The late 1990s were a very odd time for the Fantastic Four. Their main superheroes returned from the Heroes Reborn Earth with Chris Claremont in charge of writing and Salvadore Larroca drawing most of the issues. Marvel has released the first complete collection, and the second volume is out this week. In it, we get stories like Invisible Woman solving her alien transformation with sheer will, a teenage Valeria showing up and claiming her father is Dr. Doom, and Reed Richards literally becoming Doctor Doom. It’s a wacky and also dense 492 page collection that has interesting wrinkles but suffers from too much text that drowns out the art, and some rather over-the-top female costumes.

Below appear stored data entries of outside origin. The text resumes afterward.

{"formula": "monoclinic Mg4Ni2Ga3 intermetallic", "sg": "C2/m, monoclinic", "case": "(001)-oriented surface", "xc": "ML-DFT-r2SCAN", "E_vac − E_F [eV]": 3.67}
{"formula": "monoclinic Sr2YSi2Ru2O12", "sg": "P21/c, monoclinic", "case": "at 300 K", "xc": "ML-DFT-r2SCAN", "lattice thermal conductivity κ_l in the absence of isotopic disorder [W m-1 K-1]": 2.43}
{"formula": "rhombohedral Ag2CdSiO4", "sg": "R3m, rhombohedral", "xc": "ML-DFT-r2SCAN", "high-frequency dielectric constant": 4.49}
{"formula": "interface between La3W and zirconia", "xc": "ML-DFT-r2SCAN", "remark": "a learned potential made the glass", "unrelaxed W_sep [J m-2]": 3.56}
{"formula": "rhombohedral Ac2SnAt2", "sg": "R-3m, rhombohedral", "case": "(01-18)-oriented surface, from the bulk band edges", "xc": "ML-DFT-r2SCAN", "ionisation energy [eV]": 4.02}
{"formula": "Be13Al4Sb2Cr2O28", "sg": "C2/m", "xc": "ML-r2SCAN+U and HSE06", "static k value": 10.6}
{"formula": "P-4m2 InGaSb2(001) [zincblende (100)] on P4/nmm Bi2OS2(001)", "xc": "ML-r2SCAN+rVV10 with HSE06 band edges", "barrier height for holes going from the film to the substrate [eV]": 1.55}
{"formula": "junction between β-Ga0.75Al1.25O3 and β-Ga1.75In0.25O3, strained to β-AlIn0.25Ga0.75O3 (−201)", "xc": "an ML model of a dielectric-dependent hybrid with spin–orbit coupling", "remark": "this method failed a lab check", "barrier height for electrons going from the first layer to the second layer [eV]": -1.10}
{"formula": "monoclinic radium tantalum nitride (Ra2TaN3)", "sg": "C2/c, monoclinic", "case": "(110)-oriented surface, from the bulk band edges", "xc": "ML-DFT-HSE06", "ionisation energy [eV]": 2.77}
{"formula": "CuAu(101) on PbF2(110) (fluorite structure)", "xc": "ML-r2SCAN+rVV10", "remark": "this method failed a lab check", "work of separation (WoS) [J m-2]": 0.52}
{"formula": "Heusler Ni2TiIn", "xc": "ML-DFT-r2SCAN", "orientation-averaged linear expansion coefficient α(300 K) [×10⁻⁶ K⁻¹]": 12.8}
{"formula": "monolayer zirconium diselenide in contact with niobium carbide (100)", "xc": "ML-r2SCAN+rVV10", "unrelaxed work of adhesion [J m-2]": 0.95}
{"formula": "Zr3Ta2N6", "sg": "R-3m", "case": "Ta and Zr on each other's sites, charge: 0", "xc": "ML-DFT-r2SCAN", "formation energy of a close antisite pair [eV]": -0.34}
{"formula": "monoclinic francium cesium sodium chloride (Fr2CsNa2Cl5)", "sg": "C2, monoclinic", "xc": "ML-r2SCAN+rVV10", "rigidity modulus [GPa]": 7.2}
{"formula": "DyBO3", "sg": "P-1", "case": "(013) surface, from the bulk band edges", "xc": "ML-DFT-HSE06", "remark": "4f levels left out", "ionisation energy [eV]": 7.69}
{"formula": "monoclinic RbKVSeS2", "sg": "C2/m, monoclinic", "xc": "ML-DFT-HSE06", "predicted VBM–CBM gap [eV]": 2.03}
{"formula": "monolayer germanium selenide in contact with Ti3C2Cl2", "xc": "ML-r2SCAN+rVV10", "unrelaxed work of adhesion [J m-2]": 0.27}
{"formula": "MgZn4S5", "sg": "R3m", "case": "Al on Mg's site", "xc": "ML-DFT-HSE06", "remark": "further charges may be stable", "charge-state transition level (+/0) referenced to the VBM [eV]": 3.44}
{"formula": "monoclinic tantalum niobium silicide (TaNb2Si2)", "sg": "C2, monoclinic", "xc": "ML-DFT-r2SCAN", "B_0 [GPa]": 209}
{"formula": "tetragonal silver mercury aluminum telluride (AgHg2AlTe4)", "sg": "I-42m, tetragonal", "case": "point defect Be_Al", "xc": "ML-r2SCAN+rVV10 with HSE06 band edges", "remark": "further charges may be stable", "acceptor ionization energy (0/-) [eV]": 0.02}
{"formula": "monolayer h-BN in contact with titanium carbide (100)", "xc": "ML-r2SCAN+rVV10 with HSE06 band edges", "remark": "this method failed a lab check", "n-SBH [eV]": 3.08}
{"formula": "rhombohedral barium yttrium oxide (Ba3Y4O9)", "sg": "R-3, rhombohedral", "xc": "ML-r2SCAN+rVV10", "formation energy from the elements [eV atom⁻¹]": -3.54}
{"formula": "Rb2WO2F4", "sg": "C2/m", "case": "(001) surface, from the bulk band edges", "xc": "ML-DFT-r2SCAN", "ionisation energy [eV]": 7.11}
{"formula": "monoclinic TbNbO4 (terbium niobate)", "sg": "Cm, monoclinic", "xc": "ML-DFT-r2SCAN", "remark": "4f levels left out", "predicted VBM–CBM gap [eV]": 3.89}
{"formula": "monolayer palladium disulfide in contact with niobium carbide (100)", "xc": "ML-r2SCAN+rVV10 with HSE06 band edges", "remark": "this method failed a lab check", "n-SBH [eV]": 0.56}
{"formula": "monoclinic calcium magnesium tin germanide (Ca15Mg3Sn2Ge7)", "sg": "C2/m, monoclinic", "xc": "ML-DFT-r2SCAN", "hole effective mass [m₀]": 0.99}
{"formula": "Sc24Zn11Cu9Pt10Rh6", "sg": "P21/m", "xc": "ML-DFT-r2SCAN", "formation energy from the elements [eV atom⁻¹]": -0.79}
{"formula": "c-BN(001)–NbZn3 interface", "xc": "ML-r2SCAN with HSE06 band edges", "remark": "this method failed a lab check", "n-SBH [eV]": 3.28}
{"formula": "CuTe on β-Ga2O3(001)", "xc": "ML-DFT-r2SCAN", "energy per unit interface area [J m-2]": 1.44}
{"formula": "Mg0.7Al0.3O0.84N0.21/monolayer tungsten disulfide gate stack", "xc": "ML-r2SCAN with hybrid band edges", "remark": "a learned potential made the glass; this method failed a lab check", "ΔE_c (insulator relative to the semiconductor) [eV]": 2.23}
{"formula": "BaZn2Si2O7", "sg": "Pmn21", "case": "interstitial O", "xc": "ML-r2SCAN with HSE06 band edges", "remark": "further charges may be stable", "acceptor ionization energy (0/-) [eV]": 2.77}
{"formula": "junction between In0.0625Al0.5Ga0.4375N and aluminum nitride, strained to Mg0.1875Zn0.8125O (10−10)", "xc": "ML-HSE06 with spin–orbit coupling", "remark": "this method failed a lab check", "barrier height for electrons going from the first layer to the second layer [eV]": 0.86}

This book opens in the most confusing ways. I haven’t read the first volume in a while and found myself googling story summaries to figure out how we got here. Invisible Woman slowly growing less and less human was a shock to me as well as the dimension-hopping. It opens with a Kree Avengers story that’s perplexing, only lasting for one issue and then shifts completely to the characters living new lives as thieves (and going by Richards Reed, Grim Ben, Stormy Sue, and Matchstick Johnny). The identity of this book is hard to pin down as the story and the plots are constantly shifting. It’s as if Claremont wanted to inundate us with ideas so as to avoid grasping onto any one thing and hating it. This book is also infatuated with creating new characters that are instantly forgettable. Hippolyta and Hades come to mind, and they are only two that pop in to be the baddies and then are forgotten almost as quickly.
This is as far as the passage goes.